The aforementioned library also has the original Winnie the Pooh toys on display in a case.

Aren't these at the Donnell library? Regardless, the main library is fun to explore.

Seconding the bagel with cream cheese! If you end up going down to the high line, pick one up at Murray's Bagels on 8th avenue and 23rd street. They're among the best in the city (and I know that's a hefty claim in NYC.)
posted by one little who at 7:49 PM on June 22, 2011


A specific suggestion—the area around Grand Central is perfect for a cluster of Japanese restaurants (due to expatriate clientele), and is perfect for a nice but not expensive lunch:
- Onya has hands-down the best udon in the city. It is handmade and the broths are intensely flavorful.
- aburia kinnosuke serves Japanese-style set lunches. Very authentic and carefully cooked. Very nice ingredients—very good quality fish and beef.
- Cafe Zaiya is a very small bakery (with seating). It's very popular, they have all sorts of stuff for breakfast and lunch. For lunch they have combos such as fried pork cutlet with curry sauce and a side of salmon roe steamed rice.
- For something more upscale there's Sushi Yasuda; however the above three places are already good quality dining, excellent deals.
posted by polymodus at 7:55 PM on June 22, 2011 [1 favorite]


Cupcakes for breakfast.
posted by effigy at 8:02 PM on June 22, 2011


There's a really awesome Japanese bookstore around Bryant Park called Kinokuniya. They have a bunch of English and Japanese language books, DVDs, magazines...it's amazing.
posted by inturnaround at 8:27 PM on June 22, 2011


Are you a fan of fashion? The Alexander McQueen exhibit at the Met is wonderful. There have been reports of long lines but if you get there right before opening at 9:30am you should be OK.
posted by kathryn at 9:20 PM on June 22, 2011


Aren't these at the Donnell library? Regardless, the main library is fun to explore.

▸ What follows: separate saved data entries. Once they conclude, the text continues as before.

# Local structure and the atoms' vibrations: Na15TaVSbO15, polymorph S4

The nominal charges in Na15TaVSbO15 are Na +1, Ta +5, V +5, Sb +5 and O -2.

Local structure and the atoms' vibrations of polymorph S4: near contacts, from the learned potential's harmonic phonons
Polymorph S4's values are those of ordering S29 (Cm, 33 atoms) alone. It stands for 100% of the weight at 300 K, which is its own and that of any other orderings that weren't calculated and are assigned to it. It is periodic, so disorder among the sites isn't included.
| Pair | Contacts in the primitive cell | Mean length (Å) | Static variance (Å²) | Thermal σ² at 20 K (Å²) | At 300 K | Range of lengths (Å) | Range of σ² at 300 K |
| --- | --- | --- | --- | --- | --- | --- | --- |
| Na–O | 73 | 2.373 | 0.0149 | 0.0066 | 0.0152 | 2.202 to 2.805 | 0.0072 to 0.0747 |
| V–O | 4 | 1.718 | 0.0002 | 0.0017 | 0.0018 | 1.695 to 1.725 | 0.0017 to 0.0018 |
| Sb–O | 6 | 2.035 | 0.0007 | 0.0025 | 0.0032 | 1.993 to 2.057 | 0.0026 to 0.0035 |
| Ta–O | 5 | 1.951 | 0.0020 | 0.0020 | 0.0024 | 1.862 to 1.974 | 0.0017 to 0.0026 |

The atoms' vibrations in S4, where β is the reduced partition function ratio for a nominal isotope one unit heavier than the element's mean mass
| Element | Kinetic energy at 300 K (meV) | Mean force constant (N/m) | 1000 ln β per mass unit at 300 K | At 600 K |
| --- | --- | --- | --- | --- |
| O | 52.15 | 190 | 30.43 | 8.27 |
| Na | 42.58 | 71 | 6.12 | 1.57 |
| V | 55.66 | 826 | 12.57 | 3.60 |
| Sb | 43.92 | 528 | 1.62 | 0.42 |
| Ta | 42.82 | 634 | 0.86 | 0.23 |

Limits and warnings
The motion is harmonic, so the peaks are symmetric. These values have no error bar of their own. In a shaken cell the potential's harmonic forces are 1.00 times r²SCAN+rVV10's, and σ² goes as the inverse square root of that ratio when cold and as its inverse when hot.
In S4 60% of the rms force at 600 K isn't harmonic, so its values at that temperature and above are rough.
For Na in S4 45% of the rms force isn't harmonic at 300 K, so that element's motion is rough from there.
No separate long-range electric term is added to the phonons, so the splitting of longitudinal from transverse optical modes is missing at Γ and rough near it.

Wall time and hardware
The phonons, the pair distributions and the neutron spectra together, in the learned potential, for S4 (33 atoms in the cell): 20 s on one H100 and 20 CPU cores, both shared with up to five other calculations.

Nope, they're at Schwarzman. Downstairs in the children's room. Still holding up, though they added that new otter from the recent series in the case and it looks out of place.
posted by cmgonzalez at 10:28 PM on June 22, 2011


Nope, they're at Schwarzman

Ah, whoops, I see they've moved. Guess I haven't seen them for a couple years. Thanks cmgonzalez
posted by one little who at 11:55 PM on June 22, 2011


My parents came to visit me a couple of months ago and we went to the Pompeii exhibit at the Discovery Times Square. I was reluctant to go - a museum exhibit in Times Square, wtf - but I was VERY pleasantly surprised. There was a good review in the Times about it.
posted by falameufilho at 6:09 AM on June 23, 2011


Grand Central Architecture tour!

If you can wait until 2:00 PM to leave, the free, 90-minute Grand Central Architecture Tour is fun and informative. It meets across the street from Grand Central at 12:30 PM every Friday. You'll also see and get to go into the (beautiful) lobby of the Chrysler Building.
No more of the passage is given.